I interpret you are talking about #10. I would start with Kroil applied multiple times to the petcock for a couple days. Then I would rig a way to squeeze the valve body that the petcock screws into. I mean hard so that it flexes around the threads of the petcock to disturb the bond that has formed during long term stasis. Its going to take more than Vise Grips. ... A heavy reaction mass against one side and a firm impulse delivered to the opposite side via a hammer and punch. A 1/2"D short brass rod would be a great punch. Otherwise, a piece of aluminum or brass should be used to protect the valve body from a hard punch. It would be ideal if you could arrange for torque on the petcock while blows are delivered.View attachment 638540
Can't get a good picture as the loader is in the way and the tractors disabled at this point. But it's like the one in the picture with the hose but a little different in that the ears are cast and quit large. Looks handy, but not when it's seized. At this point we have it drained enough that the water pump came off with very little mess. The only reason I'd need it loose at this point is if I have to bleed it once everything is back together and filled. The drain on the rad was no problem, but that one looks to be brass.
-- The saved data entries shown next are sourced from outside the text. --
La2Fe2Al2C [#12] | OFR2 | formation energy -0.32 eV per atom
CrB-type scandium monosilicide | HISS | computed bandgap energy 0.00 eV; vs experiment: band gap = 0 eV (metallic, no gap)
Al2BP2As [#119], -2.4% biaxial strain in the (001) plane, other dimensions held | PET-OMat-S (machine-learned potential) | E_strained − E_unstrained 14.20 meV per atom | average in-plane stress (σ_xx + σ_yy)/2 (tensile > 0) -5.446 GPa
RuGa2 [Fddd], +2.25% biaxial strain in the (001) plane, other dimensions held | WC | E_strained − E_unstrained 15.26 meV per atom | average in-plane stress (σ_xx + σ_yy)/2 (tensile > 0) 7.275 GPa
RuPt [#123], +3.6% shear strain between [100] and [001] | PBEsol (remark: without LO-TO splitting) | ω_max(Γ) 221 1/cm
SrPdPt2O6 [#65], +3% biaxial strain in the (100) plane | HSE06 | V/N 12.6 Å³/atom
ZrS2 [R-3m] | HSE06+D3(BJ) | computed bandgap energy 1.31 eV; vs experiment: ZrS2 (phase not stated): band gap = 1.68 eV (single crystal, 298 K, indirect, E perpendicular to c, optical transmission)
RbO3Cl [R3m] | MACE-MPA-0 (machine-learned potential) (remark: doubtful: it relaxed to a cell whose proportions differ from the given one's by over 8%) | V/N 19.9 Å³/atom; vs experiment: volume = 17.51 Å³/atom (diffraction)
BaCd2C3N6 [C2/m] | DD-RSH-CAM | computed bandgap energy 4.61 eV
Ba2N2Br [#15], -1.6% uniaxial strain along [100] | r2SCAN | DOS near E_F (about ±0.2 eV) 0.451 states/eV per atom | E_strained − E_unstrained 0.902 meV per atom | uniaxial stress (+ tensile, − compressive) -0.727 GPa
ordered Zr2PSe1.5S0.5 [#6], -2.25% uniaxial strain along [100] | HSE06+D3(BJ) (remark: doubtful) | DOS near E_F (about ±0.2 eV) 0.260 states/eV per atom
MgCd2S3 [P-3m1], +3% biaxial strain in the (0001) plane | r2SCAN | E_strained − E_unstrained 15.55 meV per atom | average in-plane stress (σ_xx + σ_yy)/2 (tensile > 0) 4.119 GPa
ordered Ga0.2Al0.8As0.2Sb0.8 [#160] | r2SCAN | formation energy -0.29 eV per atom
Al3BNP3 [#8] | optB88-vdW | V/N 15.9 Å³/atom
Hf4ZnAlO2 [#187] | LDA | DOS near E_F (about ±0.2 eV) 0.753 states/eV per atom
SrAuIn2Ge [#107], +1% uniaxial strain along [110], other dimensions held | HSE06 (remark: without LO-TO splitting) | ω_max(Γ) 206 1/cm
Lu3InC6N12 [R3] | HSE06 | V/N 15.1 Å³/atom
MgCdZn2TeS3 [Cm] | PBEsol | directional harmonic mean hole mass ⟨1/m_h*⟩⁻¹ 0.296 m0 | G_Hill 21.80 GPa | Young's modulus (Voigt–Reuss–Hill average) 58.27 GPa | max. Γ phonon freq. (computed cell) 315.0 1/cm | energy of mixing ΔE_mix (reference states: MgCdZn2S4 and MgCdZn2Te4, both in space group Cm) 32.44 meV per atom | VRH Poisson's ratio 0.336
BaLa [#187], on the lattice of BaSr | PBEsol (remark: doubtful) | intraband plasma frequency ω_p (E ∥ c) 2.440 eV
Al4NAs3 [#38], +1.5% biaxial strain in the (001) plane | HSE06 (remark: doubtful) | computed minimum vertical band gap 0.238 eV
SiO2 [C2], -2.4% biaxial strain in the (010) plane | evGW0@r2SCAN | computed minimum vertical band gap 9.306 eV; vs experiment: unstrained SiO2 (P42/mnm): optical gap = 8.75 eV (single crystal, 290 K, optical absorption threshold)
GaAl3N3P [#8], +1.5% biaxial strain in the (010) plane | HSE06 | E_strained − E_unstrained 5.514 meV per atom | average in-plane stress (σ_xx + σ_yy)/2 (tensile > 0) 4.535 GPa
AlBP2 [#115], -1.5% uniaxial strain along [110] | PBEsol | V/N 15.6 Å³/atom
Be2Zn3S4Se [#119] | PBEsol | static ε_r 8.5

Properly done, this thread should get us through winter, and well into spring.
The picture shows a petcock, is yours a plug with a square head? Those are usually a pipe thread- tapered. The best penetrating oil I have found is Aerokroil, spray it with that and give it some time. Hopefully you can drive a socket on there and break it loose. When you get it out replace it with either a petcock or a plug with a hex head and use a six point socket on it from now on, they engage the flats rather than the easily rounded corners.
I wish you the best, I have been in similar situations, and it isn't pleasant.